The majority of people in this country are concerned about the bullying tactics of the gay lobby, and about the excessive rights the government have allowed them. Gay adoption is a case in point, and so is the idea that gay issues can be introduced to young children in school. But anyone who raises a dissenting or even questioning voice is immediately plastered with "homophobe" labels. Balanced, rational discussion is something as alien to the left as it is to the far right.
 
The staple diet of the far right in the middle of the twentieth century was their hatred of the Jews. But there's no stomach among white people in this country for anti-Semitism today, so that has quietly dropped out of Nick Griffin's ideology. On the other hand, the majority of the people in this country are very worried about uncontrolled immigration - and whatever the government says, we all know that it is uncontrolled. We learned only this week that they haven't the faintest idea where 40,000 illegal immigrants are. They just "assume" that they've all gone home.

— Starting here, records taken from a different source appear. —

Simulation summary

## tetragonal TiVO₄ in P4̄2₁m
PBE results
lowest zone-centre optic mode frequency (negative when imaginary): -62.65 1/cm

## In3AlN4 in Pm, Ga substituting for Al, 1 in 4
HSE06@PBE results
calculated largest energy gap near the Fermi level: 1.248 eV
calculated HOMO-LUMO energy gap ΔE_HL: 1.248 eV

## tetragonal ZrWTe₈ in P422, (100) slab, film 19.8 angstroms in thickness
PET-OMat-S (machine-learned potential) results
surface formation energy: 0.1 J/m^2

## cubic potassium hexachlorotungstate(IV) (K₂WCl₆) in Fm3̄m
PBE results
volume: 27 Å³ per atom

## InAlPSb in Pm
B3LYP results
remark: doubtful: the step to a band edge, which was taken from another method's bands, may not hold here
calculated energy band gap: 0.0 eV

## triclinic MgMn₄O₆ in P1̄, Fe incorporated on the Mn sublattice (FeMn) (site 1 of 2), substitution level 1/12
PBEsol results
net spin magnetic moment per cell: 5 μB
maximum local spin moment: 3.608 μB

## Cs2TiBrICl4 in I4mm, (100) surface, 11.1 Å film
PBE results
CBM depth below vacuum: 4.7 eV

## trigonal GeSi₂ in P3m1, Al incorporated on the Si sublattice (AlSi) (next to 4 Si), substitution level 1/16
PBEsol results
remark: doubtful
net spin magnetic moment per cell: 0.145 μB
maximum local spin moment: 0.008 μB

## Mo in Im-3m, (001) surface, 6.3 Å film
WC results
remark: doubtful: it includes the strain energy of another functional's geometry
surface formation energy: 3.5 J/m^2
observed: Mo (bcc, Im-3m): mean surface energy 2.2 J/m²

## monoclinic Fe₂TeSO₈F₂ in C2, Ni incorporated on the Fe sublattice (NiFe), substitution level 1/4
PBEsol results
energy of substitution: 1.9 eV

## GeSi2N4 in P21/m
PBE0@PBE results
calculated direct gap E_g,dir: 6.111 eV

## monoclinic ordered Hf₀.₅Ti₀.₅O₂ in C2/m, (100) slab, film 10.0 angstroms in thickness
MACE-MPA-0 (machine-learned potential) results
surface formation energy: 1.1 J/m^2

## L10 CoPt in P4/mmm, (110) surface, 9.4 Å film
EAM (force field) results
surface formation energy: 2.6 J/m^2

## LiBi8InTe14 in P2/m
PBE+D3(BJ) results
cell parameter a: 7.532 Å
b-axis lattice constant: 4.375 Å
c lattice constant: 23.47 Å
theoretical density: 7.684 g/cc
mean nearest-neighbour distance: 3.040 Å
β (conventional cell): 90.02 deg

## tetragonal LaSbTe in P4/nmm, (100) slab, film 8.8 angstroms in thickness
PET-OMAD-S (machine-learned potential) results
surface formation energy: 0.6 J/m^2

## orthorhombic germanium selenide, two-dimensional (2D) nanosheet, number of layers: 2
HSE06@PBE results
CBM depth below vacuum: 3.3 eV
observed: GeSe (Pnma): electron affinity 4.27 eV (ionisation energy less the band gap)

DFT results

Crystal	Case	Functional	Remark	Desorption energy of the gaseous product [eV]
(0001) face of alpha-quartz SiO2 bearing 9.7 geminal silanols per square nanometer	etch step (*O)SiF3 + MeOH(g) → *OH + SiF3(OCH3)(g) (MeOH breaking the last Si-O back bond; once the site has reacted with 1 HF), 1.44 nm² surface cell	HSE06-D3(BJ)//r2SCAN+rVV10	not checked against measurements; a better way to the gas may need less	0.32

hcp Mg (space group P63/mmc), -1.6% biaxial strain in the (11-20) plane by PBEsol => density of states within about 0.2 eV of the Fermi level 0.379 states/eV per atom, energy relative to the unstrained cell 3.164 meV/atom, mean in-plane stress, positive in tension -1.396 GPa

First-principles data

isolated Ti adatom on an unsupported 1T-ZrSe2 monolayer by HSE06 (remark: such sites, shapes and spins missed their lab check) → height of the Ti atom above the outermost atomic plane (q = +1) 0.87 Å, Bader charge of the Ti atom in charge state +1 1.28 e, overall spin moment when the charge is 0 2 μ_B, nearest-neighbour Ti–Se distance in charge state 0 2.45 Å, height of the Ti atom above the outermost atomic plane (q = 0) 0.83 Å, Bader charge of the Ti atom in charge state 0 1.24 e
an adatom of Ti on free-standing monolayer SnO by HSE06 (remark: the same atoms are lower as another defect; such sites, shapes and spins missed their lab check) → height of the Ti atom above the outermost atomic plane (q = +1) 0.24 Å, Bader charge of the Ti atom in charge state +1 1.68 e, overall spin moment when the charge is 0 2 μ_B, nearest-neighbour Ti–O distance in charge state 0 1.88 Å, Bader charge of the Ti atom in charge state 0 1.43 e, overall spin moment when the charge is -1 3 μ_B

Yes, that's really likely.
 
The majority of people are dismayed by the massive increase in our population and the predicted increase over the next few years - and being dismayed about it doesn't mean that they are racist, it just means that they realise who it is that will have to foot the bill, who it is that will pay for the schools that need to be built, the already overstretched NHS facilities that will have to be expanded, the extra teachers, the extra doctors and nurses, the extra welfare payments.
 
That's not racist. It's good financial sense, and ALL political parties should be seen to have robust and sensible policies to deal with it. At the moment, only the BNP is offering policies that are easy to understand. They're absurd, but they coincide with the fears of the man in the street, and no amount of left-wing posturing can alter that. Unless the main parties can offer an appealing alternative, it's inevitable that the BNP will continue to prosper.
 
But that's a bit too hard for our left-leaning institutions to manage, isn't it? They'd rather take refuge in spite and invective, and even though they're directed at someone who almost certainly deserves both, they are no proper, civilised alternative to effective political debate. If there had been an effective political debate, the man would have been shown for the light-weight opportunist he is.
 
But there wasn't, and it's our notion of democracy that suffered.